Remove line breaks, hyphenizations, and other interruptions in paragraph flows.

Usage

fixParagraph(text, 
             check.doubleline=FALSE)

Arguments

text

A a character vector containing the text to be processed.

check.doubleline

Replace values only when there are only one newline character or include also two newline characters. The default is FALSE (only one).

Details

The function fixes texts extracted from documents or formats that convert each row in a new line. In these cases, sentences and paragraphs are broken into several parts. This fragmentation hinders the analysis of texts or their organization into paragraph or sentence-based corpora. This function also allows correction of Latin texts without the need to remove accents and diacritics.

Value

A character vector with the corrected text.

Examples

if (FALSE) {
# An example text from Lewis Mumford "The Myth of the Maschine":
tx <- "From Peking Man onward, some five hundred thousand years ago, caves have
served as the womb and the tomb of human culture.

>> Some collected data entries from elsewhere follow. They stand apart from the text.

Relaxed structures: ZrS2

In ZrS2, a fraction x of the S atoms was replaced by Se. Every composition used one cell of 12 atoms with 8 of these sites, and the atoms and the lattice relaxed.

ZrS2 (Fd-3m), relaxed in PBEsol (GPAW):
{"group": "Fd-3m", "origin": 2, "cell": {"a": 10.281}, "sites": [["S", "32e", 0.0022, 0.0022, 0.2478], ["Zr", "16c", 0, 0, 0]]}

Zr4SeS7 (R3m), relaxed in r2SCAN (VASP):
{"group": "R3m", "cell": {"a": 7.456, "c": 18.086}, "sites": [["S", "3a", 0, 0, 0.3781], ["S", "9b", 0.0147, 0.5073, 0.3764], ["S", "9b", 0.1737, 0.3473, 0.206], ["Se", "3a", 0, 0, 0.8793], ["Zr", "3a", 0, 0, 0.6242], ["Zr", "9b", 0.0026, 0.5013, 0.1237]]}

Zr4SeS7 (R3m), relaxed in PBEsol (GPAW):
{"group": "R3m", "cell": {"a": 7.324, "c": 17.769}, "sites": [["S", "3a", 0, 0, 0.3761], ["S", "9b", 0.0089, 0.5045, 0.3756], ["S", "9b", 0.1707, 0.3415, 0.2067], ["Se", "3a", 0, 0, 0.8819], ["Zr", "3a", 0, 0, 0.6242], ["Zr", "9b", 0.0026, 0.5013, 0.1237]]}

Zr4SeS7 (R3m), relaxed in HSE06 (VASP):
{"group": "R3m", "cell": {"a": 7.441, "c": 18.051}, "sites": [["S", "3a", 0, 0, 0.3785], ["S", "9b", 0.0155, 0.5078, 0.3765], ["S", "9b", 0.174, 0.3481, 0.2059], ["Se", "3a", 0, 0, 0.879], ["Zr", "3a", 0, 0, 0.6242], ["Zr", "9b", 0.0026, 0.5013, 0.1238]]}

ZrSeS (Imma), relaxed in r2SCAN (VASP):
{"group": "Imma", "cell": {"a": 7.462, "b": 7.656, "c": 10.597}, "sites": [["S", "8h", 0, 0.0183, 0.7578], ["Se", "8i", 0.2453, 0.25, 0.4954], ["Zr", "4a", 0, 0, 0], ["Zr", "4d", 0.25, 0.25, 0.75]]}

ZrSeS (Imma), relaxed in PBEsol (GPAW):
{"group": "Imma", "cell": {"a": 7.316, "b": 7.508, "c": 10.381}, "sites": [["S", "8h", 0, 0.0137, 0.255], ["Se", "8i", 0.2398, 0.25, 0.9923], ["Zr", "4b", 0, 0, 0.5], ["Zr", "4c", 0.25, 0.25, 0.25]]}

ZrSeS (Imma), relaxed in HSE06 (VASP):
{"group": "Imma", "cell": {"a": 7.444, "b": 7.635, "c": 10.578}, "sites": [["S", "8h", 0, 0.0187, 0.7418], ["Se", "8i", 0.2456, 0.25, 0.0043], ["Zr", "4b", 0, 0, 0.5], ["Zr", "4d", 0.25, 0.25, 0.75]]}

ZrSeS (Imma), relaxed in LDA (SIESTA):
{"group": "Imma", "cell": {"a": 7.269, "b": 7.477, "c": 10.306}, "sites": [["S", "8h", 0, 0.0127, 0.7458], ["Se", "8i", 0.238, 0.25, 0.0091], ["Zr", "4b", 0, 0, 0.5], ["Zr", "4d", 0.25, 0.25, 0.75]]}

Zr4Se7S (R3m), relaxed in r2SCAN (VASP):
{"group": "R3m", "cell": {"a": 7.619, "c": 18.834}, "sites": [["S", "3a", 0, 0, 0.1348], ["Se", "3a", 0, 0, 0.6226], ["Se", "9b", 0.0012, 0.5006, 0.1244], ["Se", "9b", 0.1668, 0.3335, 0.9577], ["Zr", "3a", 0, 0, 0.3746], ["Zr", "9b", 0.0031, 0.5016, 0.8739]]}

Zr4Se7S (R3m), relaxed in PBEsol (GPAW):
{"group": "R3m", "cell": {"a": 7.453, "c": 18.438}, "sites": [["S", "3a", 0, 0, 0.1322], ["Se", "3a", 0, 0, 0.6259], ["Se", "9b", 0.0086, 0.5043, 0.6251], ["Se", "9b", 0.17, 0.3401, 0.4564], ["Zr", "3a", 0, 0, 0.3754], ["Zr", "9b", 0.0035, 0.5018, 0.874]]}

Zr4Se7S (R3m), relaxed in HSE06 (VASP):
{"group": "R3m", "cell": {"a": 7.599, "c": 18.788}, "sites": [["S", "3a", 0, 0, 0.135], ["Se", "3a", 0, 0, 0.6224], ["Se", "9b", 0.0015, 0.5008, 0.1245], ["Se", "9b", 0.167, 0.334, 0.9577], ["Zr", "3a", 0, 0, 0.3745], ["Zr", "9b", 0.0031, 0.5015, 0.8739]]}

ZrSe2 (Fd-3m), relaxed in r2SCAN (VASP):
{"group": "Fd-3m", "origin": 2, "cell": {"a": 10.856}, "sites": [["Se", "32e", 0.0013, 0.0013, 0.2487], ["Zr", "16c", 0, 0, 0]]}

ZrSe2 (Fd-3m), relaxed in PBEsol (GPAW):
{"group": "Fd-3m", "origin": 2, "cell": {"a": 10.618}, "sites": [["Se", "32e", 0.0018, 0.0018, 0.7482], ["Zr", "16c", 0, 0, 0]]}

ZrSe2 (Fd-3m), relaxed in HSE06 (VASP):
{"group": "Fd-3m", "origin": 2, "cell": {"a": 10.827}, "sites": [["Se", "32e", 0.0014, 0.0014, 0.2486], ["Zr", "16c", 0, 0, 0]]}

ZrSe2 (Fd-3m), relaxed in LDA (SIESTA):
{"group": "Fd-3m", "origin": 2, "cell": {"a": 10.588}, "sites": [["Se", "32e", 0.0023, 0.0023, 0.7477], ["Zr", "16c", 0, 0, 0]]}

All over the world, caves and
grottoes became sacred places, reserved for ceremonials and for memorials of the
dead. The paleolithic cave (top left) at La Magdeleine has two female figures at
either side of the entrance and a horse in the foreground at the right, not visible
here. The Temple of Siva at Elephanta, one of the many examples in India of
temples and statues hollowed out of a stone mountain, repeats that ancient
arrangement of symbols. But early man also appropriated caves for shelter, se-
curity, and storage: witness (top right) this later Amerindian habitation within
a cliff. (Top left) La Magdeleine (Tarn). From Sigfried Giedion, 'The Eternal
Present.' Photograph by Achille Weider. (Top right) Gila National Monument.
New Mexico. Courtesy of United States Department of the Interior, National
Park Service Photo. (Bottom) Siva Temple, Elephanta, c. Eighth century. Cour-
tesy of Museum of Fine Arts, Boston."

# Inspect the text format
cat(tx)

# Apply the function
tx <- fixParagraph(tx)

# Reinspect the text format
cat(tx)
}